IAI driving potato cropping

INNOVATIVE Agro Industries has become the driving force behind an agricultural project in Pangia, Southern Highlands.
IAI driving potato cropping IAI driving potato cropping IAI driving potato cropping IAI driving potato cropping IAI driving potato cropping

Ilan Weiss at IAI's dairy farm near Port Moresby

Staff Reporter

IAI, an Israeli company focused on dairy, chicken, vegetable and other agricultural ventures in PNG, is helping farmers take up potato growing in the province.
 
The National newspaper reports that the farmers from Eastern Highlands, Western Highlands, Enga and Southern Highlands are participating in an outgrowers' program to supply potatoes to the new Highlands Agriculture Industrial Centre (AIC) in Pangia.
 
The AIC is a fully mechanised frozen fruits and vegetables facility, equipped with an automated individually quick freezing (IQF) processing line, believed to be the first of its kind in PNG and the entire Pacific region.
 
The AIC is a 50:50 joint venture between of the Southern Highlands Provincial Government and IAI, being financially backed by a total K47 million in funding from Israel's Export Credit Agency (ASHRA) and Israel's IDB bank.
 
The maiden product line of the AIC is to be frozen French fries, or potato chips, a product which PNG imports in large quantities.
 
The AIC intends to compete with the imports, giving PNG consumers additional choice of quality home-grown potato chips at competitive prices.
 
The processing plant will complete its test running in the coming few weeks and its products are expected to hit the shelves before Independence Day on September 16.
 
The fries are just the beginning, and AIC will process other fresh produce from locally grown pineapples, strawberries, taro, ginger and others.
 
"We're actually creating a value chain that starts from the fields of small farms and ending on the shelves of the big markets in PNG and beyond," IAI chairman and executive director Ilan Weiss said.
 
"When you freeze a vegetable, process it, you're actually retaining its nutritional value and giving it a longer shelf life.

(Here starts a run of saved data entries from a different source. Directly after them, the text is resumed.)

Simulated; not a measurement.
{"formula": "LiFe2I2Br6", "space_group": "P-1", "property": "band gap", "method": {"name": "HSE06, without phonons or spin–orbit coupling, but for the values that name the coupling", "program": "dft", "known_error": "In our tests on 44 magnetic insulators of 3d metals, HSE06 missed the measured gap, mostly an edge of absorption, by 0.7 eV on average, and was usually too wide."}, "notes": ["Whether the gap is direct is judged in the zone of the magnetic cell, which is twice as large as the crystal's primitive cell and folds its bands.", "HSE06 can hold up moments and open a false gap in a compound that is really a metal, as many with one d electron or a mixed valence are.", "That is with the moments along c, and is only an estimate, since a magnet's band edges may be other states in the two methods.", "The remaining notes are on the crystal's structure and ground state.", "r²SCAN+U+rVV10 can choose the wrong magnetic order, or give one to a crystal that really has none."], "caution": "The crystal's structure or ground state is in some doubt; see the notes after the results.", "structure": {"cell": {"a": 6.636, "b": 6.645, "c": 9.805, "alpha": 90.75, "beta": 91.72, "gamma": 119.94}, "sites": [["Li", "1a", 0, 0, 0], ["Fe", "2i", 0.3546, 0.6784, 0.2297], ["I", "2i", 0.3821, 0.6592, 0.4956], ["Br", "2i", 0.0114, 0.6815, 0.1758], ["Br", "2i", 0.313, 0.9806, 0.831], ["Br", "2i", 0.3478, 0.3406, 0.1532]], "relaxed_in": "r²SCAN+U+rVV10 (U = 2.5 eV on Fe)", "starting_structure": "a calculated one from the Alexandria database"}, "values": {"band_gap_eV": 1.13, "gap_type": "indirect", "least_direct_gap_eV": 1.49, "band_gap_with_spin_orbit_eV": 1.03, "sizes_of_the_largest_moments_within_atomic_spheres_μB": {"Fe": 3.88, "I": 0.16, "Br": 0.14}}, "ground_state": {"method": "r²SCAN+U+rVV10", "program": "dft", "energy_above_hull_meV_per_atom": 138, "band_gap_eV": 0.6, "band_gap_with_spin_orbit_eV": 0.5, "magnetic_order": "antiferromagnetic"}, "notes_on_the_results": {"notes": ["The gap with spin–orbit coupling is HSE06's, less the 0.10 eV that the coupling takes from the gap in r²SCAN+U+rVV10 on this structure.", "The remaining notes are on the crystal's structure and ground state.", "The crystal's relaxation began in space group P-3 with 11 atoms in the primitive cell, and didn't keep that symmetry.", "The pattern of the opposed spins is in doubt, since the order that was lowest in rougher runs seems to lack a change of structure by which the ground state gained.", "Against the structure on which the magnetic orders were first compared, the lowest one's relaxation strains the crystal by up to 2.6% and shifts atoms by up to 0.35 Å."]}, "run_times": {"this_property": ["HSE06 single point with band energies (22 atoms, 12 k-points, bands at 6 k-points, spin-polarised): 35 s on 32 vCPUs (AMD EPYC)."]}}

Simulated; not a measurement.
{"formula": "SrNpTiO6", "space_group": "P-31c", "property": "band gap", "method": {"name": "HSE06, without phonons or spin–orbit coupling", "program": "dft", "known_error": "We have no test on such magnets, and in our tests on four magnetic dioxides of actinides HSE06 missed the measured gap by 0.3 eV on average."}, "notes": ["The least direct gap is taken within one spin.", "Spin–orbit coupling, which is left out, splits a partly filled f shell, and may change this gap markedly.", "The remaining notes are on the crystal's structure and ground state.", "A partly filled 5f shell has several states in r²SCAN, and a calculation can end in one that is up to 0.1 eV per atom above the lowest, with another gap and another ranking of the magnetic orders.", "The ground state's moments on neptunium are the spins alone, without the orbital moments that spin–orbit coupling brings. The real moments on neptunium, and their order, may be quite different, or they may vanish.", "r²SCAN puts the filled 5f levels of neptunium too high and the empty ones too low, so the real gap may be much wider than r²SCAN's, as it was by 1.5 to 2 eV in our tests of three dioxides.", "r²SCAN can choose the wrong magnetic order, or give one to a crystal that really has none."], "caution": "The crystal's structure or ground state is in some doubt; see the notes after the results.", "structure": {"cell": {"a": 5.408, "c": 10.494}, "sites": [["Sr", "2b", 0, 0, 0], ["Np", "2c", "1/3", "2/3", 0.25], ["Ti", "2d", "2/3", "1/3", 0.25], ["O", "12i", 0.0122, 0.3799, 0.6477]], "relaxed_in": "r²SCAN", "starting_structure": "a calculated one from the Alexandria database"}, "values": {"band_gap_eV": 3.62, "gap_type": "indirect", "valence_top_at": "Γ", "conduction_bottom_at": "M", "least_direct_gap_eV": 3.78, "least_direct_gap_at": "Γ", "band_gap_with_spin_orbit_eV": null}, "ground_state": {"method": "r²SCAN", "program": "dft", "energy_above_hull_meV_per_atom": 37, "band_gap_eV": 1.93, "band_gap_with_spin_orbit_eV": 1.7, "magnetic_order": "ferromagnetic", "kind_of_order_is_decided_in_this_method": false}, "notes_on_the_results": {"notes": ["Both edges belong to the majority spin.", "HSE06 with spin–orbit coupling isn't set up here for magnets. The change that the coupling makes in r²SCAN would leave a gap of 3.39 eV, but what it does to this partly filled shell there needn't hold in HSE06.", "The remaining notes are on the crystal's structure and ground state.", "The magnetic order is undecided, since the lowest states are too close to rank with confidence."]}, "run_times": {"this_property": ["HSE06 single point, 2 runs (18 atoms, 32 k-points, spin-polarised): 91 s to 2.2 min each on 16 vCPUs (Intel Xeon).", "PBEsol+U single point, 2 runs (18 atoms, 12 k-points, spin-polarised): 12 to 15 s each on 4 vCPUs (Intel Xeon).", "PBEsol+U search for the lowest filling of the orbitals (18 atoms, 12 k-points, spin-polarised, light settings): 1.7 min on 4 vCPUs (Intel Xeon).", "Together these used 68 vCPU-minutes."]}}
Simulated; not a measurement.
{"formula": "CoIrAsO6", "space_group": "P-31c", "property": "a calculation that gave no result", "of": {"calculation": "magnetocrystalline anisotropy", "settings": {"functional": "r2SCAN", "self-consistent": false}}, "method": {"name": "magnetocrystalline anisotropy, for the crystal as relaxed in r²SCAN+U (U = 2.3 eV on Co)", "program": "dft"}, "notes": ["The remaining notes are on the crystal's structure and ground state.", "The magnetic orders were compared without spin–orbit coupling, which is strong on Ir, and can change which is lowest.", "r²SCAN+U can choose the wrong magnetic order, or give one to a crystal that really has none."], "caution": "The crystal's structure or ground state is in some doubt; see the notes after the results.", "structure": {"cell": {"a": 4.98, "c": 8.719}, "sites": [["Co", "2b", 0, 0, 0], ["Ir", "2c", "1/3", "2/3", 0.25], ["As", "2d", "2/3", "1/3", 0.25], ["O", "12i", 0.0165, 0.3623, 0.6344]], "relaxed_in": "r²SCAN+U (U = 2.3 eV on Co)", "starting_structure": "a calculated one from the Alexandria database"}, "ground_state": {"method": "r²SCAN+U", "program": "dft", "energy_above_hull_meV_per_atom": 61, "magnetic_order": "ferrimagnetic", "kind_of_order_is_decided_in_this_method": false}, "notes_on_the_results": {"notes": ["The anisotropy is not settled, since the spins' response to spin–orbit coupling comes out unstable. An unstable response may be the method's fault, or the calculated collinear order may be no minimum.", "The remaining notes are on the crystal's structure and ground state.", "The magnetic order is undecided, since the lowest states are too close to rank with confidence.", "The Co and Ir ions lie on a symmetry axis and, by a rough count from the net moment, may have their d level partly filled, and no run started from a Jahn–Teller distortion that alternates from ion to ion. So r²SCAN+U could have missed a gap that needs such a distortion, or an order of the orbitals or charges.", "The crystal comes out as a metal with its U, which suits insulators: a U favours moments, and an order of charges or orbitals that would open a gap can be missed."]}, "run_times": {"this_calculation": ["r²SCAN single point with force-theorem magnetic anisotropy, stopped by an error, 3 runs (18 atoms, 320 k-points, spin-polarised): 39 s to 1.8 min each on 16 vCPUs (AMD EPYC), summing to 3.3 min."]}}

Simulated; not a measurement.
{"formula": "RbTlHg2Br8", "space_group": "P-1", "property": "electric field gradients and quadrupole couplings", "method": {"name": "r²SCAN+rVV10", "program": "dft", "known_error": "In our tests on 74 crystals, 83 quadrupole couplings of various elements lay typically 10% from the measured ones, and within 25% four times in five, though small ones can be far off."}, "notes": ["The gradients are for atoms at rest. Vzz is the tensor's principal value of largest size. A coupling is the size of eQVzz/h, for the isotope's tabulated quadrupole moment Q (Stone, IAEA, INDC(NDS)-0833, 2021). A site's number counts its element's sites in the structure's order. The gradients are calculated with harder PAW data than usual, which can change the gradients at elements other than Hg by about a tenth.", "Spin–orbit coupling is left out, which can move the gradients at and beside Tl and Hg. In our tests it moved some heavy elements' by next to nothing, and Bi's in Bi₂Se₃ by over half.", "The remaining notes are on the crystal's structure and ground state.", "The gap of a halide in r²SCAN+rVV10 is typically 25 to 35% too narrow, by our tests."], "caution": "Some of these results are doubtful; see the notes after them.", "structure": {"cell": {"a": 6.782, "b": 7.044, "c": 9.474, "alpha": 113.39, "beta": 94.69, "gamma": 97.26}, "sites": [["Rb", "1a", 0, 0, 0], ["Tl", "1b", 0, 0, 0.5], ["Hg", "2i", 0.4891, 0.7331, 0.2101], ["Br", "2i", 0.076, 0.6929, 0.2111], ["Br", "2i", 0.1732, 0.8142, 0.6539], ["Br", "2i", 0.3729, 0.2594, 0.5299], ["Br", "2i", 0.496, 0.2708, 0.0585]], "relaxed_in": "r²SCAN+rVV10", "starting_structure": "a calculated one from the Alexandria database"}, "values": {"sites": {"Rb": {"Vzz_1e21_V_per_m2": -3.81, "asymmetry": 0.16, "isotope": "87Rb", "quadrupole_coupling_size_MHz": 12.3, "highest_NQR_line_MHz": 6.17}, "Tl": {"Vzz_1e21_V_per_m2": -32.2, "asymmetry": 0.02}, "Br1": {"Vzz_1e21_V_per_m2": -21.1, "asymmetry": 0.73, "isotope": "79Br", "quadrupole_coupling_size_MHz": 158, "highest_NQR_line_MHz": 85.6}, "Br2": {"Vzz_1e21_V_per_m2": 44.3, "asymmetry": 0.15, "isotope": "79Br", "quadrupole_coupling_size_MHz": 331, "highest_NQR_line_MHz": 166}, "Br3": {"Vzz_1e21_V_per_m2": 34.0, "asymmetry": 0.94, "isotope": "79Br", "quadrupole_coupling_size_MHz": 254, "highest_NQR_line_MHz": 144}, "Br4": {"Vzz_1e21_V_per_m2": 38.0, "asymmetry": 0.24, "isotope": "79Br", "quadrupole_coupling_size_MHz": 284, "highest_NQR_line_MHz": 143}}}, "ground_state": {"method": "r²SCAN+rVV10", "program": "dft", "energy_above_hull_meV_per_atom": 36, "magnetic_order": "none"}, "notes_on_the_results": {"notes": ["Where the asymmetry is near 1, Vzz's sign and axis say little."]}, "run_times": {"this_property": ["r²SCAN+rVV10 single point with electric field gradients (12 atoms, 112 k-points, 800 eV cutoff): 70 s on 16 vCPUs (Intel Xeon)."]}}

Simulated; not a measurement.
{"formula": "CsSr2OsO5", "space_group": "Immm", "property": "Bader charges", "method": {"name": "r²SCAN, with Bader's analysis of the density", "program": "our DFT code", "known_error": "In our tests on over 100 crystals, our DFT code's and VASP's mean charges of an element differed by 0.01 e in the median, and by about 0.3 e at most, in perchlorates, where our DFT code's match a calculation with all the electrons."}, "notes": ["Sites are numbered by element in the order of the structure's list, and are given only where an element's atoms differ by 0.05 e or more.", "A Bader charge is not an oxidation state: in a salt it's usually smaller, and in an alloy it also counts how the atoms share the space.", "Our own script averages the atoms' charges, and gives any maximum of the density on a bond between two like atoms of a non-metal or metalloid to those atoms.", "The values leave out spin–orbit coupling.", "The remaining notes are on the crystal's structure and ground state.", "With spin–orbit coupling a gap in r²SCAN is usually too narrow, so it needn't be nearer the real one than the gap without.", "The magnetic orders were compared without spin–orbit coupling, which is strong on Os, and can change which is lowest.", "r²SCAN can choose the wrong magnetic order, or give one to a crystal that really has none."], "caution": "The crystal's structure or ground state is in some doubt; see the notes after the results.", "structure": {"cell": {"a": 3.939, "b": 6.403, "c": 11.328}, "sites": [["Cs", "2a", 0, 0, 0], ["Sr", "4j", 0.5, 0, 0.276], ["Os", "2c", 0.5, 0.5, 0], ["O", "2d", 0.5, 0, 0.5], ["O", "8l", 0, 0.2068, 0.3691]], "relaxed_in": "r²SCAN", "starting_structure": "a calculated one from the Alexandria database"}, "values": {"mean_charges_e": {"Cs": 0.82, "Sr": 1.58, "Os": 2.27, "O": -1.25}, "charges_of_unlike_sites_e": {"O1": -1.16, "O2": -1.28}, "mean_basin_volumes_Å3": {"Cs": 29.6, "Sr": 16.6, "Os": 10.8, "O": 13.9}}, "ground_state": {"method": "r²SCAN", "program": "our DFT code", "energy_above_hull_meV_per_atom": 0, "magnetic_order": "antiferromagnetic"}, "notes_on_the_results": {"notes": ["The remaining notes are on the crystal's structure and ground state.", "Without a U, the gap in r²SCAN of a compound with moments on an open d shell can be several times too narrow."]}, "run_times": {"this_property": ["Our DFT code, r²SCAN single point with Bader charges (18 atoms, 150 k-points, spin-polarised): 28 s on 16 vCPUs (Intel Xeon)."]}}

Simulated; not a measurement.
{"formula": "Sc2IrPdGa4", "space_group": "Amm2", "property": "orbital make-up of the electronic states", "method": {"name": "r²SCAN, with Löwdin's projections of the states", "program": "our DFT code", "known_error": "In our tests on 61 crystals, our DFT code and VASP agreed within 0.05 eV on a centre and 1 point on a share nine times in ten, but another choice of orbitals often changes a share by 10 to 60% of itself, and typically moves a centre by 0.1 eV, or by 0.3 for an early metal's d and 0.7 for a metal's p."}, "notes": ["Our DFT code projects the states on free atoms' orbitals, made orthogonal by Löwdin's method, and our own script averages over energy, so counts and shares are approximate.", "A shell's centre is the mean energy of the middle 80% of its filled states, over all its element's atoms, and its marks are the means around their 10% and 90% points. Its count includes its share of the bonds, so a formally empty shell has one too.", "Energies are from the Fermi level, and states are counted down to −12 eV, or −17 for Sc 3d, Ga 4s and Ga 4p. A shell may have gaps between its marks, so its centre is a mean and needn't be a level. Weight in a distant band can pull a mark far out, and the centre too.", "Densities of states are of both spins, and are converged to about 5%, except beside narrow peaks and in dips. Those at the Fermi level are averaged over about 0.1 eV, so beside a steep edge they take in its tail.", "The rest of the states lies in shells that aren't named, such as most elements' outer s, or in no orbital, as between the atoms. Most metals' empty p shells aren't projected on, so their neighbours' counts and shares take in part of that weight.", "The d shell of Sc is wide enough to take in part of the neighbours' states, so its weight in the filled states and at the Fermi level can be too high.", "These states are calculated without spin–orbit coupling, which would split Ir 5d."], "structure": {"cell": {"a": 6.507, "b": 4.216, "c": 9.749}, "sites": [["Sc", "2a", 0, 0, 0], ["Sc", "2b", 0.5, 0, 0.167], ["Ir", "2a", 0, 0, 0.2872], ["Pd", "2b", 0.5, 0, 0.8803], ["Ga", "4c", 0.1999, 0, 0.7129], ["Ga", "4c", 0.3004, 0, 0.4534]], "relaxed_in": "r²SCAN", "starting_structure": "a calculated one from the Open Quantum Materials Database"}, "values": {"filled_shells": {"Sc 3d": {"electrons_per_atom": 1.8, "centre_eV": -2.04, "lower_mark_eV": -6.0, "upper_mark_eV": -0.2}, "Ir 5d": {"electrons_per_atom": 8.1, "centre_eV": -2.8, "lower_mark_eV": -4.8, "upper_mark_eV": -1.1}, "Pd 4d": {"electrons_per_atom": 9.2, "centre_eV": -3.81, "lower_mark_eV": -5.2, "upper_mark_eV": -2.3}, "Ga 4s": {"electrons_per_atom": 1.1, "centre_eV": -6.95, "lower_mark_eV": -9.5, "upper_mark_eV": -2.3}, "Ga 4p": {"electrons_per_atom": 2.3, "centre_eV": -3.29, "lower_mark_eV": -7.5, "upper_mark_eV": -0.6}}, "states_at_the_fermi_level_per_eV_per_atom": 0.49, "mean_states_per_eV_per_atom_in_ranges_from_the_fermi_level": {"−1.5 to 0 eV": 0.55, "−0.3 to 0 eV": 0.55, "0 to 0.3 eV": 0.44, "0 to 1.5 eV": 0.37}, "shares_at_the_fermi_level_percent": {"Sc 3d": 42, "Ga 4p": 32, "Ir 5d": 12, "Pd 4d": 4, "Ga 4s": 3, "the rest": 6}, "states_at_the_fermi_level_per_eV_per_atom_of_its_element": {"Sc 3d": 0.83, "Ir 5d": 0.47, "Pd 4d": 0.18, "Ga 4s": 0.033, "Ga 4p": 0.32}}, "ground_state": {"method": "r²SCAN", "program": "our DFT code", "energy_above_hull_meV_per_atom": 11, "magnetic_order": "none"}, "notes_on_the_results": {"notes": ["Within 1.5 eV of the Fermi level the density of states, per eV and atom and averaged over about 0.1 eV, is highest (0.66) at −1.00 eV. Within 1.5 eV of the Fermi level it is lowest (0.20) at +0.80 eV."]}, "run_times": {"this_property": ["Our DFT code, r²SCAN single point with density of states (8 atoms, 486 k-points, 2,890-point k-mesh for the density of states): 49 s on 16 vCPUs (AMD EPYC)."]}}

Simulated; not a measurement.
{"formula": "Rb2EuMgBi2", "space_group": "P-4m2", "property": "altermagnetism and spin splitting", "method": {"name": "r²SCAN+rVV10", "program": "dft", "known_error": "Its classing of a given order agreed with a second analysis for all 137 antiferromagnets in our tests, so it is as sure as the calculated order and structure."}, "notes": ["In the calculated order, spins are opposed in all of the Eu–Eu pairs at 5.23 Å and in none at 7.40 Å. The real crystal's pattern can be another.", "The values leave out spin–orbit coupling.", "The remaining notes are on the crystal's structure and ground state.", "r²SCAN can make the volume of a compound of divalent Eu 5% too small.", "r²SCAN puts europium's filled 4f states too high, so the real gap may be much wider than r²SCAN's.", "With spin–orbit coupling a gap in r²SCAN+rVV10 is usually too narrow, so it needn't be nearer the real one than the gap without.", "r²SCAN+rVV10 can choose the wrong magnetic order, or give one to a crystal that really has none."], "structure": {"cell": {"a": 5.234, "c": 8.719}, "sites": [["Rb", "2g", 0, 0.5, 0.3576], ["Eu", "1a", 0, 0, 0], ["Mg", "1b", 0.5, 0.5, 0], ["Bi", "2g", 0, 0.5, 0.7936]], "relaxed_in": "r²SCAN+rVV10", "starting_structure": "a calculated one from the Open Quantum Materials Database"}, "values": {"is_altermagnet": false, "largest_spin_moment_within_a_sphere_μB": 6.89}, "ground_state": {"method": "r²SCAN+rVV10", "program": "dft", "energy_above_hull_meV_per_atom": 6, "magnetic_order": "antiferromagnetic"}, "notes_on_the_results": {"notes": ["It isn't an altermagnet, since a translation takes one spin's atoms to the other's, which makes the two spins' bands the same at every k-point. None of the orders that were searched is one."]}}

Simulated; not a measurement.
{"formula": "Y2ScMgC", "space_group": "P4/mmm", "property": "magnetic ground state among collinear orders", "method": {"name": "r²SCAN", "program": "dft", "known_error": "On metals with no moment on V to Ni or in an f shell in our tests, it told rightly whether a magnet has a net moment or is an antiferromagnet in 4 of 7, gave moments to 7 of 18 that have no magnetic order, and made weak magnets' moments several times too large. Its competing phases and elements may have used any of our builds. Put on one zero, their energies agreed within 0.13 meV per atom in nine of ten, but about one magnetic run in fifty ended in another state."}, "notes": ["The moments are spins alone, and a site's is that within a sphere whose radius is about 0.4 of its atom's shortest bond."], "caution": "Some of these results are doubtful; see the notes after them.", "values": {"magnetic_order": "ferromagnetic", "kind_of_order_is_decided_in_this_method": false, "net_moment_μB_per_formula_unit": 0.37, "magnetisation_T": 0.037, "site_moments_μB": {"Sc": 0.04, "Mg": 0.06}, "spin_polarisation_at_fermi_level_percent": -47, "list_of_orders": [{"order": "parallel spins", "energy_meV_per_magnetic_atom": 0}, {"order": "no moments", "energy_meV_per_magnetic_atom": 1.5}]}, "structure": {"cell": {"a": 5.04, "c": 4.538}, "sites": [["Y", "2e", 0, 0.5, 0.5], ["Sc", "1a", 0, 0, 0], ["Mg", "1c", 0.5, 0.5, 0], ["C", "1b", 0, 0, 0.5]], "relaxed_in": "r²SCAN", "starting_structure": "a calculated one from the Alexandria database"}, "ground_state": {"method": "r²SCAN", "program": "dft", "energy_above_hull_meV_per_atom": 17}, "notes_on_the_results": {"notes": ["By their coarse meshes of k-points, the list's energies can be several meV off.", "The polarisation is averaged over about 0.1 eV, and is negative since it favours the minority spin.", "The magnetic order is undecided, since the lowest states are too close to rank with confidence. One of them has no moments, and the values are for another. DFT often gives a metal weak moments that the real one lacks, so this one's may not be real.", "No state is clearly lower than this one, of those found from seven collinear starts. The list's distances and energies, per Y or Sc atom, are from rougher runs with fewer k-points, on the structure relaxed from parallel spins. With the two compared states relaxed and with the full k-points, the best other state lies 1.7 meV per Y or Sc atom higher. Most of the moment lies outside the spheres of the atoms that count as magnetic, so these energies aren't couplings between those atoms' spins. One rougher run, whose opposed spins are slight within the atomic spheres, ended 0.4 meV per Y or Sc atom above parallel spins, and isn't counted among the other states."]}}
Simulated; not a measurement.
{"formula": "ZrSeS", "space_group": "P3m1", "property": "the band gap in LAK, TASK, mTASK or HLE17, semilocal stand-ins for a hybrid", "method": {"name": "a meta-GGA made for gaps, starting from the crystal as relaxed in r²SCAN+rVV10", "program": "VASP 6.6.1", "settings": {"functional": "TASK"}, "run_in": "TASK", "in_general": "Each meta-GGA is self-consistent on the ground state's structure and magnetic order, without spin–orbit coupling. Against measured gaps, our mean signed errors for s–p semiconductors and for insulators over 4.5 eV were: TASK +0.1 and −0.5 eV, mTASK +0.4 and +0.5, LAK −0.2 and −2.4, HLE17 −0.3 and −1.7, and r²SCAN −0.6 and −2.5. All were low for oxides with empty d shells, and TASK averaged −0.7 in oxides and fluorides. VASP gives the levels, and our own scripts find the band edges. Any check in GPAW calls Libxc through a wrapper of our own for LAK and HLE17, and makes some of its PAW files afresh.", "caveats": ["Real crystals have S and Se mixed at random. This is an ordered model, with S on one side of each layer and Se on the other."]}, "structure": {"cell": {"a": 3.731, "c": 6.029}, "sites": [["Zr", "1a", 0, 0, 0], ["Se", "1b", "1/3", "2/3", 0.2686], ["S", "1c", "2/3", "1/3", 0.7697]], "relaxed_in": "r²SCAN+rVV10", "starting_structure": "a calculated one from the Materials Project"}, "values": {"band_gap_in_TASK_in_eV": 1.39, "excess_of_the_least_direct_gap_over_the_band_gap_in_TASK_in_eV": 0.61}, "notes_on_the_results": {"notes": ["Band gap in TASK, by VASP, on the structure that r²SCAN+rVV10 gave: 1.39 eV, indirect, from Γ to L. The least direct gap is 1.99 eV, at Γ.", "Band gap in r²SCAN+rVV10 itself, by our DFT code in the ground state: 0.91 eV, indirect, from Γ to L."]}, "run_times": {"this_calculation": ["VASP, TASK ground state and band-edge search (3 atoms, 288 k-points): 20 s on 16 vCPUs (AMD EPYC)."]}}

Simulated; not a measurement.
{"formula": "La8As3Se5", "space_group": "R-3m", "property": "Bader charges", "method": {"name": "r²SCAN+rVV10, with Bader's analysis of the density", "program": "our DFT code", "known_error": "In our tests on over 100 crystals, our DFT code's and VASP's mean charges of an element differed by 0.01 e in the median, and by about 0.3 e at most, in perchlorates, where our DFT code's match a calculation with all the electrons."}, "notes": ["A Bader charge is not an oxidation state: in a salt it's usually smaller, and in an alloy it also counts how the atoms share the space.", "Our own script averages the atoms' charges, and gives any maximum of the density on a bond between two like atoms of a non-metal or metalloid to those atoms.", "Electrons between the atoms, as in an electride, count as an atom's unless the density has a maximum there."], "values": {"mean_charges_e": {"La": 1.6, "As": -1.81, "Se": -1.47}, "mean_basin_volumes_Å3": {"La": 23.3, "As": 34.6, "Se": 33.6}}, "structure": {"cell": {"a": 8.643, "c": 21.245}, "sites": [["La", "6c", 0, 0, 0.2471], ["La", "18h", 0.1646, 0.8354, 0.0856], ["As", "9d", 0.5, 0, 0.5], ["Se", "3a", 0, 0, 0], ["Se", "3b", 0, 0, 0.5], ["Se", "9e", 0.5, 0, 0]], "relaxed_in": "r²SCAN+rVV10", "starting_structure": "a guess, made by putting other elements into another crystal's structure, and relaxing or resizing it with learned potentials"}, "ground_state": {"method": "r²SCAN+rVV10", "program": "our DFT code", "energy_above_hull_meV_per_atom": 1, "magnetic_order": "none"}, "run_times": {"this_property": ["Our DFT code, r²SCAN+rVV10 single point with Bader charges (16 atoms, 6×6×6 k-mesh): 23 s on 16 vCPUs (AMD EPYC)."]}}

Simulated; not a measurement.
{"formula": "NpTi2O6", "space_group": "C2/m", "property": "band gap", "method": {"name": "HSE06, without phonons or spin–orbit coupling", "program": "dft", "known_error": "We have no test on such magnets, and in our tests on four magnetic dioxides of actinides HSE06 missed the measured gap by 0.3 eV on average."}, "notes": ["Whether the gap is direct is judged in the zone of the magnetic cell, which is 4 times as large as the crystal's primitive cell and folds its bands.", "Spin–orbit coupling, which is left out, splits a partly filled f shell, and may change this gap markedly.", "The remaining notes are on the crystal's structure and ground state.", "A partly filled 5f shell has several states in r²SCAN, and a calculation can end in one that is up to 0.1 eV per atom above the lowest, with another gap and another ranking of the magnetic orders.", "The ground state's moments on neptunium are the spins alone, without the orbital moments that spin–orbit coupling brings. The real moments on neptunium, and their order, may be quite different, or they may vanish.", "r²SCAN puts the filled 5f levels of neptunium too high and the empty ones too low, so the real gap may be much wider than r²SCAN's, as it was by 1.5 to 2 eV in our tests of three dioxides.", "r²SCAN can choose the wrong magnetic order, or give one to a crystal that really has none."], "caution": "The crystal's structure or ground state is in some doubt; see the notes after the results.", "values": {"band_gap_eV": 3.43, "gap_type": "indirect, but nearly direct", "least_direct_gap_eV": 3.45, "band_gap_with_spin_orbit_eV": null}, "structure": {"cell": {"a": 9.836, "b": 3.754, "c": 6.896, "beta": 118.96}, "sites": [["Np", "2a", 0, 0, 0], ["Ti", "4i", 0.1774, 0, 0.6118], ["O", "4i", 0.0227, 0, 0.6925], ["O", "4i", 0.2783, 0, 0.4024], ["O", "4i", 0.3485, 0, 0.8978]], "relaxed_in": "r²SCAN", "starting_structure": "a calculated one, made by putting other elements into a structure from the Materials Project or the Crystallography Open Database and relaxing it with the learned potential PET-OMat"}, "ground_state": {"method": "r²SCAN", "program": "dft", "energy_above_hull_meV_per_atom": 0, "band_gap_eV": 1.37, "band_gap_with_spin_orbit_eV": 1.3, "magnetic_order": "antiferromagnetic"}, "notes_on_the_results": {"notes": ["HSE06 with spin–orbit coupling isn't set up here for magnets. The change that the coupling makes in r²SCAN would leave a gap of 3.36 eV, but what it does to this partly filled shell there needn't hold in HSE06.", "The remaining notes are on the crystal's structure and ground state.", "Learned potentials relaxed some other structures of this formula and put them higher, and DFT didn't calculate them, so one may still be lower."]}, "run_times": {"this_property": ["HSE06 single point with band energies, 2 runs (36 atoms, 18 k-points, bands at 7 k-points, spin-polarised): 31 min each on 16 vCPUs (AMD EPYC).", "PBEsol+U single point, 2 runs (36 atoms, 9 k-points, spin-polarised): 24 s to 1.8 min each on 4 vCPUs.", "PBEsol+U single point (36 atoms, 9 k-points, spin-polarised): 22 s on one H100 GPU.", "PBEsol+U search for the lowest filling of the orbitals (36 atoms, 9 k-points, spin-polarised, light settings): 6.5 min on 4 vCPUs (Intel Xeon 6975P-C).", "Together these used 17 vCPU-hours and 22 s of an H100."]}}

It is actually preserving the food.
 
"Let's say we want to do frozen fries, which is a big import bill into PNG. We can actually engage hundreds and thousands of farmers, and that's actually what we're doing now, to cultivate potatoes that are suitable for fries.
 
"We can actually still process the fresh greens if the Highlands Highway is closed due to natural occurrences like a landslide, or things like tribal fights or whatever.
 
"We can preserve the food, wait two, three or four weeks, and then send it frozen to Lae to be transported to markets.
 
"For the farmer, that's a complete value chain because the only thing he needs to do and we want him to do is to farm diligently to keep fresh produce supply consistent.
 
"The rest is taken care of for the farmer, and he has more or less an assured market in advance for working their land," he added.
 
For the fries' product line, AIC will initially require at least 4000 metric tonnes of potatoes annually.
 
To achieve this record goal, it is joined by the Fresh Produce Development Agency (FPDA) and National Agriculture Quarantine Inspection Authority (NAQIA) to provide advanced potato varieties to hundreds of farmers in four provinces: Southern Highlands, Enga, Eastern Highlands and Western Highlands, The National reports.
 
The farmers are also provided with high quality plants, fertilisers, extension services and logistics - support that would ensure their success and subsistence confidence.
 
The NAQIA, FPDA and AIC have in April and May completed the first round of recruiting hundreds of farmers.
 
They were given 45 tonnes of potato seeds in Pangia (Southern Highlands), Sirunki (Enga), Tambul-Nebilyer (Western Highlands) and Goroka (Eastern Highlands), as well as potato mix fertilisers and the necessary extension.